WORK REQUIRED> The message on cpr blockers and RAM blocks below suggests doing the check at the point "when ramblocks are created". Explain in one to three sentences what advantage the writer expects from this.

TEXT>
═══
OK if we need to fail it early at boot, then yes blockers are probably
better.

We'll need one more cmdline parameter. I've no objection, but I don't know
how to judge when it's ok to add, when it's better not.. I'll leave others
to comment on this.

But still, could we check it when ramblocks are created?  So in that way
whatever is forbidden is clear in its own path, I feel like that could be
clearer (like what you did with gmemfd).

For example, if I start to convert some of your requirements above, then
memory_region_is_ram_device() implies RAM_PREALLOC.  Actually, ram_device
is not the only RAM_PREALLOC user..  Say, would it also not work with all
memory_region_init_ram_ptr() users (even if they're not ram_device)?  An
example is, looks like virtio-gpu can create random ramblocks on the fly
with prealloced buffers.  I am not sure whether they can be pinned by VFIO
too.  You may know better.

So, to me ram_is_volatile() is harder to follow, meanwhile it may miss
something to me?  IMO it's still better to explicitly add cpr blockers in
the ram block add() path if possible, but maybe you still have good reasons
to do it only until vmstate_register_ram() which I overlooked..
diff mbox series

Patch

diff --git a/include/exec/memory.h b/include/exec/memory.h
index 0ac21cc..088330a 100644
--- a/include/exec/memory.h
+++ b/include/exec/memory.h
@@ -3185,6 +3185,9 @@  bool ram_block_discard_is_disabled(void);
  */
 bool ram_block_discard_is_required(void);
 
+void ram_block_add_cpr_blocker(RAMBlock *rb, Error **errp);
+void ram_block_del_cpr_blocker(RAMBlock *rb);
+
 #endif
 
 #endif
diff --git a/include/exec/ramblock.h b/include/exec/ramblock.h
index 0babd10..64484cd 100644
--- a/include/exec/ramblock.h
+++ b/include/exec/ramblock.h
@@ -39,6 +39,7 @@  struct RAMBlock {
     /* RCU-enabled, writes protected by the ramlist lock */
     QLIST_ENTRY(RAMBlock) next;
     QLIST_HEAD(, RAMBlockNotifier) ramblock_notifiers;
+    Error *cpr_blocker;
     int fd;
     uint64_t fd_offset;
     int guest_memfd;
diff --git a/migration/savevm.c b/migration/savevm.c
index c929da1..264bc06 100644
--- a/migration/savevm.c
+++ b/migration/savevm.c
@@ -3341,12 +3341,14 @@  void vmstate_register_ram(MemoryRegion *mr, DeviceState *dev)
═══
DATA SECTION>
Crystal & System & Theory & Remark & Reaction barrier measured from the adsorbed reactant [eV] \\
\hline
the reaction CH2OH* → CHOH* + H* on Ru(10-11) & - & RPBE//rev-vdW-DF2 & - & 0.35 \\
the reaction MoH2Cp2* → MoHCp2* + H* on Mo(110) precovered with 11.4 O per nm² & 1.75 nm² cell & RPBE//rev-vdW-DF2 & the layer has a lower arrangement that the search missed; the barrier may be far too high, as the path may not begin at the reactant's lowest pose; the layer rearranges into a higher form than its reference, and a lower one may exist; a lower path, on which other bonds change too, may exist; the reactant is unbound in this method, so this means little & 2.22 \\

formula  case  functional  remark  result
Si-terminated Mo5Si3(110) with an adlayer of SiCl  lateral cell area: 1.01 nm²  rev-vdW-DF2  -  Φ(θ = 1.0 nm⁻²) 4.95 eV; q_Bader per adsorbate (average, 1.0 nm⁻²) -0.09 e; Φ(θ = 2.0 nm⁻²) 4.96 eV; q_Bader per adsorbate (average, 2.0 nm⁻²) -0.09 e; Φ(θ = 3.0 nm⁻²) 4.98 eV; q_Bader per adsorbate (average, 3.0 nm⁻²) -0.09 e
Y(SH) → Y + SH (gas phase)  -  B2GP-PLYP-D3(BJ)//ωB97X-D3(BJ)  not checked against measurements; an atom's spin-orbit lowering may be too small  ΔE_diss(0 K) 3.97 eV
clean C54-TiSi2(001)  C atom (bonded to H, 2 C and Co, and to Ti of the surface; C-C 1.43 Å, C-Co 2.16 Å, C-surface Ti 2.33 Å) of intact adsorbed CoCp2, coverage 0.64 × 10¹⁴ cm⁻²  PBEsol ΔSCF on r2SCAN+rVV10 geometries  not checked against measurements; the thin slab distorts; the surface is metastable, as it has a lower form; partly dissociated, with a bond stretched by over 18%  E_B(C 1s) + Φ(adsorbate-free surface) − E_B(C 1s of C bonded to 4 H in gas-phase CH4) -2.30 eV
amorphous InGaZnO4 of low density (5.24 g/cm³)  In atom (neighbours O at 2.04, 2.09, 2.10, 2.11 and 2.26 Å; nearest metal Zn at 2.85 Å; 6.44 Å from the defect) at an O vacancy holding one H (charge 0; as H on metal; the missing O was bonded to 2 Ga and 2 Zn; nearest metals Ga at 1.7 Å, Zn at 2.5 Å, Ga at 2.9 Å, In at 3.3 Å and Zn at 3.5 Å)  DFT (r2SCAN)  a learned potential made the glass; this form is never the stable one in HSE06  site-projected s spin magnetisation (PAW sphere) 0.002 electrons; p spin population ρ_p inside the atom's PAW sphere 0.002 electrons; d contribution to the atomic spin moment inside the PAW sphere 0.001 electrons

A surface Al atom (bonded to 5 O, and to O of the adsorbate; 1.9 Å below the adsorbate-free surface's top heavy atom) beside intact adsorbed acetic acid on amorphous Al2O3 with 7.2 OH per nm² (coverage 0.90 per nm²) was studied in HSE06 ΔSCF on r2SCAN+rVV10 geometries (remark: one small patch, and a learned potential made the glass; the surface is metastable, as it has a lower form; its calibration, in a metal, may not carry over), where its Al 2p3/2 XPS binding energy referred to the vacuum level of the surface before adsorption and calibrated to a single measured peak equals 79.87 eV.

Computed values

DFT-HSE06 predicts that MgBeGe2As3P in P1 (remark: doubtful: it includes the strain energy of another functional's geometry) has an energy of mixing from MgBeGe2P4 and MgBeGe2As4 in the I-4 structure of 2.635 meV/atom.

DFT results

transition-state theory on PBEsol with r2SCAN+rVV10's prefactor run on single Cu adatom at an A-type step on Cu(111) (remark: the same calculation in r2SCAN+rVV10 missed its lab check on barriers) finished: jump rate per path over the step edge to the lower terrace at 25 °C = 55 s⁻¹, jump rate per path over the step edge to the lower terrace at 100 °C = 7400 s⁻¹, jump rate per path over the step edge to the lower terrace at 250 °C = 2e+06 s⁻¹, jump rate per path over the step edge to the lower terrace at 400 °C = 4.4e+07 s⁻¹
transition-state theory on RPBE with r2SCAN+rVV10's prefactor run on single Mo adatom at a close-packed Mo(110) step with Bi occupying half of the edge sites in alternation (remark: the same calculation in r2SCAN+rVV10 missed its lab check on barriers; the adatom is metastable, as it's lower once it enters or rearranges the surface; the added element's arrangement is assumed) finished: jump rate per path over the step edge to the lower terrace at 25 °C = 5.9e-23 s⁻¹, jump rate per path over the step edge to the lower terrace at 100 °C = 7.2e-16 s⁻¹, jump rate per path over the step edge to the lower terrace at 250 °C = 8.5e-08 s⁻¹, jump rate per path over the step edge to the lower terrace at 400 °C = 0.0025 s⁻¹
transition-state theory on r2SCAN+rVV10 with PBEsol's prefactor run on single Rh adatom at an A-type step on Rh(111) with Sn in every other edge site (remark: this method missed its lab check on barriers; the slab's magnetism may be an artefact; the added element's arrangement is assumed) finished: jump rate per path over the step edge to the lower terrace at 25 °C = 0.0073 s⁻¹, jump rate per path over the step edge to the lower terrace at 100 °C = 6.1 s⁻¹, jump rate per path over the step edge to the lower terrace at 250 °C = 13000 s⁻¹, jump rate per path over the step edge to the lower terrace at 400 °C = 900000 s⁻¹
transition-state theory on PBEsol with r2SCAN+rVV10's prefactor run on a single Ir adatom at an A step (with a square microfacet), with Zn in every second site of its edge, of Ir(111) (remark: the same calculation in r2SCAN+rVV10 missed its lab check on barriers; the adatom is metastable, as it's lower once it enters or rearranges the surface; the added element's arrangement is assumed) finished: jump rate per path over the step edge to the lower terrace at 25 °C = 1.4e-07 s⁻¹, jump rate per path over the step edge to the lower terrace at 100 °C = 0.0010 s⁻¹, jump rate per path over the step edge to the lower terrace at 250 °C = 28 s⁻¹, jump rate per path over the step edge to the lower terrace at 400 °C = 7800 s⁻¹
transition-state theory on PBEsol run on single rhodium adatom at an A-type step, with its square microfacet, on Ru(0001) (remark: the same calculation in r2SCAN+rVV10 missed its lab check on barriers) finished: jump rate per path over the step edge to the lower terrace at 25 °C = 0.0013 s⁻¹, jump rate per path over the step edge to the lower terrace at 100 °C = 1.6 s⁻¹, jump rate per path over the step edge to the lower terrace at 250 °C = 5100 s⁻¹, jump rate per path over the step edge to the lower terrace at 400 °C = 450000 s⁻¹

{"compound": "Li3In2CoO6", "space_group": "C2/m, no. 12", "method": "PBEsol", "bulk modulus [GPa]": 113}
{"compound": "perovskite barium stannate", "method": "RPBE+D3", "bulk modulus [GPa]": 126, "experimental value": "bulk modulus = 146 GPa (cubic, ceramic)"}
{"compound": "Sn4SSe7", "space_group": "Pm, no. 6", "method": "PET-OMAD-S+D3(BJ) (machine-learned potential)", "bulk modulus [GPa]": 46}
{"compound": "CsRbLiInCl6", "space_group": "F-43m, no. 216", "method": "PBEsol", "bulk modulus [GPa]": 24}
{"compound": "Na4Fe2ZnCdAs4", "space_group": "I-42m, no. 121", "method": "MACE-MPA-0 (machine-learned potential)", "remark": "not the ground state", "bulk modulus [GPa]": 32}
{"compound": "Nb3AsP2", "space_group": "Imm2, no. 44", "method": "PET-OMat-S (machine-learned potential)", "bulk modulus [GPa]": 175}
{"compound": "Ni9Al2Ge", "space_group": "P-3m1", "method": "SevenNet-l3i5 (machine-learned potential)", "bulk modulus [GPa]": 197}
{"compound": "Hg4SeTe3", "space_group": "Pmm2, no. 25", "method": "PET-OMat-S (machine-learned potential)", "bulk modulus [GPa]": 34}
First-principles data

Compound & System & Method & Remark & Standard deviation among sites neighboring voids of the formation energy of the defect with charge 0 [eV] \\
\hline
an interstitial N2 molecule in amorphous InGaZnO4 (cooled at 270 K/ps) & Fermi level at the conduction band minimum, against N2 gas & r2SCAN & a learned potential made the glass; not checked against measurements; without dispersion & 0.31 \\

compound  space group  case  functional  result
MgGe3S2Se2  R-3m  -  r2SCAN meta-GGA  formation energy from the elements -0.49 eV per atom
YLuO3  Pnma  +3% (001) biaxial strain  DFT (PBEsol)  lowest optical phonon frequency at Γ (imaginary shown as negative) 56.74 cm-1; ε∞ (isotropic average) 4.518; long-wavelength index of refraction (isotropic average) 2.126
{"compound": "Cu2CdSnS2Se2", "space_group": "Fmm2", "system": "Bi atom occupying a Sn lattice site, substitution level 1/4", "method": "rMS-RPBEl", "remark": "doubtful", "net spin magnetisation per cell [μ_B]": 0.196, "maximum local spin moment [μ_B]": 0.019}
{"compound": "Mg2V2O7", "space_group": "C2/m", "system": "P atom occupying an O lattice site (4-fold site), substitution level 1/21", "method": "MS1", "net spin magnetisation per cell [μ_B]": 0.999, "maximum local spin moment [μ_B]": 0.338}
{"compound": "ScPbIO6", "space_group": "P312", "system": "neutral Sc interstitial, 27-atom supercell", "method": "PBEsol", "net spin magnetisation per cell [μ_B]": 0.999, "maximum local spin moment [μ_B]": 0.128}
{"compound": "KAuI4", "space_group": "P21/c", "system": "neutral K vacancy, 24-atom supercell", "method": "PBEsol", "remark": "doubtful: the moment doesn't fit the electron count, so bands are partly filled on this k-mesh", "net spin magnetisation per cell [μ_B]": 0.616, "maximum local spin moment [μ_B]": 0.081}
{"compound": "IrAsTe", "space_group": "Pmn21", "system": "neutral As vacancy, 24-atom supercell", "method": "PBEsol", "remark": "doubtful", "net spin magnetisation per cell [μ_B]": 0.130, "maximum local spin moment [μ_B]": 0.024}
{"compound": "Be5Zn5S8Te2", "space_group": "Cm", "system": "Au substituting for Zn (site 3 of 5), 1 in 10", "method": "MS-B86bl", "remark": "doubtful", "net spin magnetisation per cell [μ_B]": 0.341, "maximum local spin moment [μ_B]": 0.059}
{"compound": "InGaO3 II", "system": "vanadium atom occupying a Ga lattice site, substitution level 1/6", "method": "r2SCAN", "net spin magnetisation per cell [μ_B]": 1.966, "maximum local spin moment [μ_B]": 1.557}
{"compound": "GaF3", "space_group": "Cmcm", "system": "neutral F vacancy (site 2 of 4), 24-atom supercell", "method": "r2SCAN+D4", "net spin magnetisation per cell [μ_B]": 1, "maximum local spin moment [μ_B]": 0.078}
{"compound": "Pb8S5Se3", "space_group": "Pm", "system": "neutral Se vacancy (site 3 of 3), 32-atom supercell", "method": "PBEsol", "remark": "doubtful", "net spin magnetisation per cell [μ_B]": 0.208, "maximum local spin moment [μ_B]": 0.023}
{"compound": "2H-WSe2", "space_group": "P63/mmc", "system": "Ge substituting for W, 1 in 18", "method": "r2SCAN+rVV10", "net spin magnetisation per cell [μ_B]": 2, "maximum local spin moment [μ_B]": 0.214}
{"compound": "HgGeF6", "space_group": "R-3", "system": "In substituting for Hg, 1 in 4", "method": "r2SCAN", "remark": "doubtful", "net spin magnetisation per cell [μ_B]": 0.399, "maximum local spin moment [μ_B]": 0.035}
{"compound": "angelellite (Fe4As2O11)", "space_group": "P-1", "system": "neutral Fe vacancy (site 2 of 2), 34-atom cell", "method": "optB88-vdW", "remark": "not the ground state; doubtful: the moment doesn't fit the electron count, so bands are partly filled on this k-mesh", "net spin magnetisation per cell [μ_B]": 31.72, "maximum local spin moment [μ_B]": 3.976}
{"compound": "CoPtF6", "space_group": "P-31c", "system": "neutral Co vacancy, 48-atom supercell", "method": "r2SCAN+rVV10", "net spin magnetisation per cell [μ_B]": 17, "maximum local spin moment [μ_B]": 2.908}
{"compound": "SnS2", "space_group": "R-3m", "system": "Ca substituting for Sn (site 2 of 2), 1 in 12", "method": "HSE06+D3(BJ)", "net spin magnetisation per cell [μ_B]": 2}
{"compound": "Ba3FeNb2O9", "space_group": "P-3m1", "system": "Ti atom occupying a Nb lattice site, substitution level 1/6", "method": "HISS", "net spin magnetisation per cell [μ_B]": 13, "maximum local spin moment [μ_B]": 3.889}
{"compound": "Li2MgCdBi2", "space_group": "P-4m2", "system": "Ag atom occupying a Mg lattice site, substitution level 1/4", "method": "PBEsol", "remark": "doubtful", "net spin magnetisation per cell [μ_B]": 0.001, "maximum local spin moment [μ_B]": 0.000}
═══
WORKED SOLUTION> Whatever is forbidden would then be clear in its own path. The writer feels that this could be clearer, like what was done with gmemfd.